A United National publication, describes “appropriate technology” as “any scientific technology that rural population can adopt and utilize to fit their condition and need with no serious negative impact on their environment”. In a B.B.C. progrmme it has been described as “the technology with the human face.” This is the choice which has been placed before us today. Should we not, in choosing a technology to suit a backward tribal State like Meghalaya, base our considerations on that it does the maximum good to the largest number of people, reducing disparities and bettering the quality of life, while at the same time making the fullest use of the reasonable resources available plentifully in the countryside. The norms for such a technology are that it should be within the comprehension of the beneficiaries and suited to the rural conditions in the State, that while improving the villager’s skills, productivity and quality of work, the technology should enable the poor villager to earn a better income.

Foreign experts arriving in Shillong are often surprised to see vintage World War II jeeps and trucks still in regular service. An engineer marveled at the ingenuity of local mechanics and remarked that these untrained men were “born mechanics”. It is there fore unfortunate that a large untrapped reservoir of unused talent lies dormant in the village and likewise appropriate technology which could increase productivity in the village and while at the same time increasing production and help to combat the chronic unemployment and underemployment in the village and the consequent lure of urban centres such as Shillong and Tura. It would thus help to ease the pressure on these hard pressed towns.

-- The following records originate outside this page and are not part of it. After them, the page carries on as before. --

compound; space group; case; method; remark; result
Hf2O2SeS; P4mm; -; ML-r²SCAN; -; static dielectric constant 22.9
Sc; P4132; dilute Pd solute; ML-r²SCAN; -; ΔH_sol (elemental solute reference) -1.51 eV
P21/m Zn3Mo2O9(001) on P63mc AlN(10-10), fit 3; -; -; ML-r2SCAN+rVV10; this method failed a lab check; work of interfacial separation 1.87 J/m²
Ni2RuTa4Se12; C2/m; -; ML-r2SCAN+rVV10; -; plasma frequency 1.18 eV
Tl4InCl5 (010); Cmm2; -; ML-r2SCAN+rVV10; -; ionisation energy 5.22 eV
Nb10P7 (151); C2/m; -; ML-r²SCAN; -; DFT-r2SCAN adsorption energy of atomic hydrogen -1.10 eV
a-Ge0.21As0.09S0.7; -; -; an ML model of a learned potential; -; volumetric mass density 2.44 g/cm^3
AgCdTiTaO6; R3; -; ML-HSE; -; ε∞ 5.21
K8Ag8Bi7ScCl40 (112); P-1; -; ML-r²SCAN; -; ionisation energy 6.37 eV
Na4YPu3S8; R-3m; -; ML-r²SCAN; -; formation energy per atom -1.98 eV/atom
DyScFeCo7; F-43m; -; ML-r²SCAN; -; formation energy per atom -0.13 eV/atom
BaPbZrHfO6; C2/c; (11-1) surface; ML-r²SCAN; -; γ_surf 1.08 J/m²
Ca2CoNb2O8; C2/c; -; ML-r2SCAN+U and HSE06; -; static dielectric constant 17.9
Ag2BeGeSe4; I-4; Zn atom occupying a Ge lattice site; ML-HSE; further charges may be stable; donor level (+1/0) above Ev 0.07 eV
Y3Si5 (1-10); P-1; -; ML-r²SCAN; -; γ_surf 1.00 J/m²
cubic GaAs(110) covered by hexagonal WC(11-20); -; -; ML-r2SCAN+rVV10 with HSE06 band edges; this method failed a lab check; Schottky barrier to the conduction band 0.59 eV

Meghalaya is no stranger to appropriate technology. The State Government set up a Committee to study adapting traditional indigenous skills and local materials in construction of Government buildings well before others in the more advanced parts of the country. Recently there has been much interest in traditional methods of construction being adapted through modern technology to suit the needs of our times. ASTRA, the Centre for the Application of Science and Technology to Rural Areas at the Indian Institute of Science has evolved the use of mud stablised with small additions of lime or cement as a building material for low-cost housing.